Re: [PATCH 3/3] tmpfs: Add project quota interface support for get/set attr

[Date Prev][Date Next][Thread Prev][Thread Next][Date Index][Thread Index]

 



I've added Dave to the CC list, since he has a deep understanding
of the projid code since it originated from XFS.

On Sep 25, 2023, at 7:00 AM, cem@xxxxxxxxxx wrote:
> 
> From: Carlos Maiolino <cem@xxxxxxxxxx>
> 
> Not project quota support is in place, enable users to use it.

There is a peculiar behavior of project quotas, that rename across
directories with different project IDs and PROJINHERIT set should
cause the project ID to be updated (similar to BSD setgid).

For renaming regular files and other non-directories, it is OK to
change the projid and update the quota for the old and new IDs
to avoid copying all of the data needlessly.  For directories this
(unfortunately) means that the kernel should return -EXDEV if the
project IDs don't match, and then "mv" will create a new target
directory and resume moving the files (which are thankfully still
done with a rename() call if possible).

The reason for this is that just renaming the directory does not
atomically update the projid on all of the (possibly millions of)
sub-files/sub-dirs, which is required for PROJINHERIT directories.


Another option for tmpfs to maintain this PROJINHERIT behavior would
be to rename the directory and then spawn a background kernel thread
to change the projids on the whole tree.  Since tmpfs is an in-memory
filesystem there will be a "limited" number of files and subdirs
to update, and you don't need to worry about error handling if the
system crashes before the projid updates are done.

While not 100% atomic, it is not *less* atomic than having "mv"
recursively copy the whole directory tree to the target name when
the projid on the source and target don't match.  It is also a
*lot* less overhead than doing a million mkdir() + rename() calls.

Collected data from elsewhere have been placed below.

glassy Si$_{0.74}$Sr$_{0.19}$B$_{0.07}$O$_{1.162}$N$_{0.408}$ was studied in ML-r2SCAN with HSE06's shift (remark: a learned potential made the glass; this method failed a lab check), where its predicted Tauc gap equals 5.45 eV.
Se on Sb's site in Mn3SbSe3 (space group Pnma) (in the growth that favours it most) was studied in ML-r2SCAN with HSE06 band edges (remark: further charges may be stable), where its formation energy with Fermi level in mid gap equals 1.12 eV.
Hf3ZrInP4Pd6 (space group P4/nmm) was studied in ML-DFT-r2SCAN, where its predicted band gap equals 0.00 eV.
Within ML-r2SCAN+rVV10 with HSE06 band edges, Fe(110) on a NaTaO$_{3}$(120) substrate is found to have an electron barrier of 0.13 eV.
Y$_{2}$NiAl intermetallic (space group Amm2) was studied in ML-r2SCAN, quasi-harmonic to first order, where its mean linear thermal expansion at 300 K by r2SCAN equals 11.6 10⁻⁶/K.
bilayer TaNiTe5 was studied in ML-r2SCAN+rVV10 (remark: this method failed a lab check), where its work of separation equals 0.347 J/m².
Within ML-r2SCAN+U, SrCu$_{4}$TiS(PS$_{4}$)$_{4}$ (space group P42$_{1}$2) is found to have a predicted band gap of 1.18 eV.
Ba$_{2}$Sb$_{3}$IrPbO$_{11}$ (space group P3m1) was studied in ML-r2SCAN+rVV10, where its formation energy equals -1.81 eV/atom.
Pd(111) on Ta2O5(100) (B-type pentoxide structure) was studied in ML-r2SCAN+rVV10 (remark: this method failed a lab check), where its work of separation equals 1.07 J/m².
Within ML-r2SCAN+rVV10, the (10-10) U$_{7}$InHg$_{15}$BrCl$_{35}$ surface (space group P3m1) is found to have a surface energy of 0.18 J/m2.
Within ML-r2SCAN+rVV10, Mg$_{2}$Zn$_{3}$TeS$_{4}$ (space group I-4m2) is found to have a mean lattice thermal conductivity with one isotope of each element at 300 K by the Boltzmann equation in r2SCAN of 10.0 W/(m K).
Within ML-DFT-r2SCAN, ordered AuGa$_{1.5}$Al$_{0.5}$ (space group P-4m2) is found to have a shear modulus of 25.0 GPa.
Within an ML model of a dielectric-dependent hybrid with spin–orbit coupling, β-Ga$_{0.75}$Al$_{1.25}$O$_{3}$/β-Al$_{1.25}$In$_{0.5}$Ga$_{0.25}$O$_{3}$ on β-In$_{0.5}$Ga$_{1.5}$O$_{3}$(−201) (remark: this method failed a lab check) is found to have a hole barrier from the first layer into the second of -0.15 eV.
Within ML-DFT-r2SCAN, a pair of Al_Ba and Ba_Al antisite defects in Ba$_{2}$Al intermetallic (space group C2/m) (charge: 0) is found to have an energy to exchange two nearby atoms of 1.89 eV.
Within ML-DFT-r2SCAN, a neutral O vacancy defect in bismuth silver oxide (BiAgO$_{2}$) (space group R-3m) (oxygen chemical potential at its upper limit) is found to have a formation energy of 2.56 eV.
Within ML-DFT-r2SCAN, Rh4BP3 (space group Pm) is found to have a bulk modulus of 210 GPa.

Neural-network predictions.

AgIn2PSe2 in I-4m2, No. 119 | ML-r2SCAN+rVV10 | bulk elastic modulus 59 GPa
Ti2V2WIn3 in P4/mmm | ML-DFT (r2SCAN) | bulk elastic modulus 115 GPa
Y6AgGa in I4/mmm | ML-DFT (r2SCAN) | bulk elastic modulus 51.1 GPa
NbV3Pd12 in P4/mmm, No. 123 | ML-DFT (r2SCAN) | bulk elastic modulus 188 GPa
La2Mn2CuNi7Ge6 in P-4m2, No. 115 | ML-DFT-PBEsol | bulk elastic modulus 138 GPa
Cr2OW in P21/m | ML-DFT (r2SCAN) | bulk elastic modulus 164 GPa
LiHf15Zr3Al2Rh19 in P-6m2, No. 187 | ML-DFT (r2SCAN) | bulk elastic modulus 175 GPa
MgCuSi in Fddd | ML-r2SCAN+rVV10 | bulk elastic modulus 95 GPa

There would be a risk that the target directory projid could go over
quota, but the alternative (that "mv" is half-way between moving the
directory tree from the source to the destination before it fails,
or fills up the filesystem because it can't hold another full copy
of the tree being renamed) is not better.

> 
> Signed-off-by: Carlos Maiolino <cmaiolino@xxxxxxxxxx>
> ---
> mm/shmem.c | 35 +++++++++++++++++++++++++++++++----
> 1 file changed, 31 insertions(+), 4 deletions(-)
> 
> diff --git a/mm/shmem.c b/mm/shmem.c
> index 4d2b713bff06..744a39251a31 100644
> --- a/mm/shmem.c
> +++ b/mm/shmem.c
> @@ -3571,6 +3571,23 @@ static int shmem_fileattr_get(struct dentry *dentry, struct fileattr *fa)
> 
> 	fileattr_fill_flags(fa, info->fsflags & SHMEM_FL_USER_VISIBLE);
> 
> +	fa->fsx_projid = (u32)from_kprojid(&init_user_ns, info->i_projid);
> +	return 0;
> +}
> +
> +static int shmem_set_project(struct inode *inode, __u32 projid)
> +{
> +	int err = -EOPNOTSUPP;
> +	kprojid_t kprojid = make_kprojid(&init_user_ns, (projid_t)projid);
> +
> +	if (projid_eq(kprojid, SHMEM_I(inode)->i_projid))
> +		return 0;
> +
> +	err = dquot_initialize(inode);
> +	if (err)
> +		return err;
> +
> +	SHMEM_I(inode)->i_projid = kprojid;
> 	return 0;
> }

(defect) this also needs to __dquot_transfer() the quota away from the
previous projid, or the accounting will be broken.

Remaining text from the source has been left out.